§ DOCUMENT EXCERPT:

■ ■ ■ ■ ■

Comment 55•18 years ago
|
||
So the simple thing to do to find the caller seems to be to breakpoint in SecureSend, condition the breakpoint on the size being 1 byte, and look at the stack...
Comment 56•18 years ago
|
||
Yeah, boris, conditional breakpoint should reveal all. I'm testing with debug builds of NSS but not debug browser builds. suggested experiments: a) produce a file of all zero bytes, exactly the same length as 12-images.zip and name it to be a zip file, and upload it in the same way. Netlib and NSS should treat it exactly the same as 12-images.zip. I'd expect to see the same pattern of write sizes. Does that fail? b) rename the file from 12-images.zip to something else (e.g. 12-images.bin) and upload it, not as a zip file, but as an appliation/octet-stream. That should disable the on-the-fly zip file decoder at the receiver. Of course, netlib and NSS won't treat the file any differently due to the changed name and MIME type. I'd expect to see the same pattern of write sizes. Does that fail?
Comment 57•18 years ago
|
||
I did experiments like the ones I suggested above. Here are the results: -) copy 12-images.zip to 12-images.exe and upload it. Different name, different MIME type. Uploaded length: exactly the same as for 12-images.zip, namely Size: 883.99 K (905215 bytes) -) using program dd, create a new file of exactly the same length as as 12-images.zip, but whose contents are NOT a zip file. Named it 12-omages.zip. Uploaded it. Result: Size: 19.99 K (20479 bytes) truncated more severely!! Problem is sensitive to data content. Next I'll repeat that last experiment while running an SSL trace as before.
Comment 58•18 years ago
|
||
SSL trace for uploading file 12-omages.zip shows the same exact pattern of sizes of encrypted SSL record buffers, and essentially identical pattern of write sizes coming from layer above. Yet the file was truncated on the server in an entirely different place, after only ~20 KB. Netlib didn't behave differently, NSS didn't behave differently. The file contents were different.

■ ■ ■ ■ ■

§ WHAT THE EXERCISE ASKS:
List every distinct file name that appears in the bug-report comments above.

■ ■ ■ ■ ■

First-principles data

HfTa3CN3 (P3m1) | optB88-vdW | calculated energy gap: 0.0 eV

the gas-phase ion-pair formation e⁻ + AlCl2(OtBu) → AlCl2⁻ + OtBu⁺ (rearranged) + e⁻ was studied in r²SCAN-D4//ωB97X-D3(BJ) (remark: not checked against measurements), where its thermochemical onset at 0 K equals 8.51 eV. the electron-attachment-induced fragmentation of vapor-phase CF₃Br into CF₃⁻ and neutral Br was studied in B2GP-PLYP-D3(BJ)//ωB97X-D3(BJ) (remark: not checked against measurements), where its thermochemical onset at 0 K equals 1.19 eV. the gas-phase dissociative ionization e⁻ + InMe2(PH3) → InMe(PH3)⁺ + CH3 + 2 e⁻ was studied in ωB97M-V//ωB97X-D3(BJ) (remark: not checked against measurements), where its thermochemical onset at 0 K equals 8.05 eV. Within PBE0-D3(BJ)//ωB97X-D3(BJ), the gas-phase dissociative electron attachment e⁻ + SiCl3(dmp) → SiCl2(dmp)⁻ (as loosely held pieces) + Cl (dmp: 3-dimethylaminopropyl) (remark: not checked against measurements) is found to have a thermochemical onset at 0 K of 2.64 eV.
Simulation summary

When MgMnTa₂Se₆ in P1, No. 1 is calculated with r2SCAN+rVV10, the E_f is -1.00 eV per atom.
When BeSi₂O₅ in Ccc2, No. 37 is calculated with r2SCAN+rVV10, the E_f is -3.02 eV per atom.
We ran r2SCAN+U on AcVO₃ in Imma, No. 74 and found that its E_f is -3.27 eV per atom.
When Li2CuVO4 in Pc is calculated with r2SCAN+U, the E_f is -2.10 eV per atom.
When Ca2Nb3W3O18 in P-3m1 is calculated with r2SCAN meta-GGA, the E_f is -2.61 eV per atom.
We ran r2SCAN+rVV10 on ZrSe3 in P21/m and found that its E_f is -1.24 eV per atom.
When FeNi₄Sn₄ in P6₃/mmc, No. 194 is calculated with r2SCAN meta-GGA, the E_f is -0.12 eV per atom.
When ZrNF in F-43m, No. 216 is calculated with r2SCAN meta-GGA, the E_f is -2.61 eV per atom.
We ran r2SCAN meta-GGA on Th₂MoOs₃ in R-3m, No. 166 and found that its E_f is -0.23 eV per atom.
We ran r2SCAN+rVV10 on Rh₂Pd₃Bi₄ in P2₁/m, No. 11 and found that its E_f is -0.19 eV per atom.
When Cu₃Si₂Bi₃ in P1, No. 1 is calculated with r2SCAN+rVV10, the E_f is 0.02 eV per atom.
When Au₂UTe₆ in I4/mmm, No. 139 is calculated with r2SCAN+rVV10, the E_f is -0.27 eV per atom.
We ran r2SCAN meta-GGA on Zr2AuIn2 in Fdd2 and found that its E_f is -0.43 eV per atom.
When SnSi₆ in C2/m, No. 12 is calculated with r2SCAN meta-GGA, the E_f is 0.04 eV per atom.
We ran r2SCAN meta-GGA on CsRbAg₂(NO₃)₂F₂ in P-6m2, No. 187 and found that its E_f is -1.05 eV per atom.
When tetradymite-type Bi₂Te₂Se is calculated with r2SCAN+rVV10, the E_f is -0.34 eV per atom. As measured, Bi2Te2Se (R-3m) has a formation enthalpy of -112 kJ/mol, or -0.232 eV/atom.
When In2CrO3 in P-3 is calculated with r2SCAN+U, the E_f is -1.73 eV per atom.
When CaPbSb₂O₈ in Imm2, No. 44 is calculated with r2SCAN meta-GGA, the E_f is -1.67 eV per atom.
We ran r2SCAN+U on CaFeO(AsO₄) in P2₁2₁2₁, No. 19 and found that its E_f is -2.11 eV per atom.
When In₂Ge₃Sb₂ in Pmn2₁, No. 31 is calculated with r2SCAN+rVV10, the E_f is -0.04 eV per atom.
We ran r2SCAN meta-GGA on Ca₈La₁₂Fe₈AgC₁₂Sb₇ in Fm-3m, No. 225 and found that its E_f is -0.55 eV per atom.
When Tl₂MgTe₄ in R-3m, No. 166 is calculated with optB86b-vdW, the E_f is -0.24 eV per atom.
We ran r2SCAN meta-GGA on Fe₄Pd₃Pt₉ in R3m, No. 160 and found that its E_f is -0.27 eV per atom.
We ran r2SCAN+rVV10 on ScSbSe₂ in P2₁/m, No. 11 and found that its E_f is -1.24 eV per atom.
We ran r2SCAN meta-GGA on MgCoSnS3 in Pnma and found that its E_f is -0.83 eV per atom.
We ran optB86b-vdW on ordered In₀.₅Al₀.₅Se in I4/mcm, No. 140 and found that its E_f is -0.70 eV per atom.
When Cs₁₀CrAs₁₄O₄I₂ in P1, No. 1 is calculated with r2SCAN+rVV10, the E_f is -1.02 eV per atom.
We ran r2SCAN meta-GGA on Y2TiAl in Immm and found that its E_f is -0.19 eV per atom.
When Sr₃Lu₂O₆ in C2/m, No. 12 is calculated with r2SCAN meta-GGA, the E_f is -3.25 eV per atom.
We ran r2SCAN+rVV10 on ScGaTe₂Se in Pnma, No. 62 and found that its E_f is -1.01 eV per atom.
When Ti2Co2NiCuIn2 in P4/nmm is calculated with DFT (PBEsol), the E_f is -0.28 eV per atom.
We ran r2SCAN+rVV10 on BiScTe₃ in P4/nmm, No. 129 and found that its E_f is -0.59 eV per atom.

■ ■ ■ ■ ■

§ ANSWER FOR THIS EXERCISE:
12-images.zip
12-images.bin
12-images.exe
12-omages.zip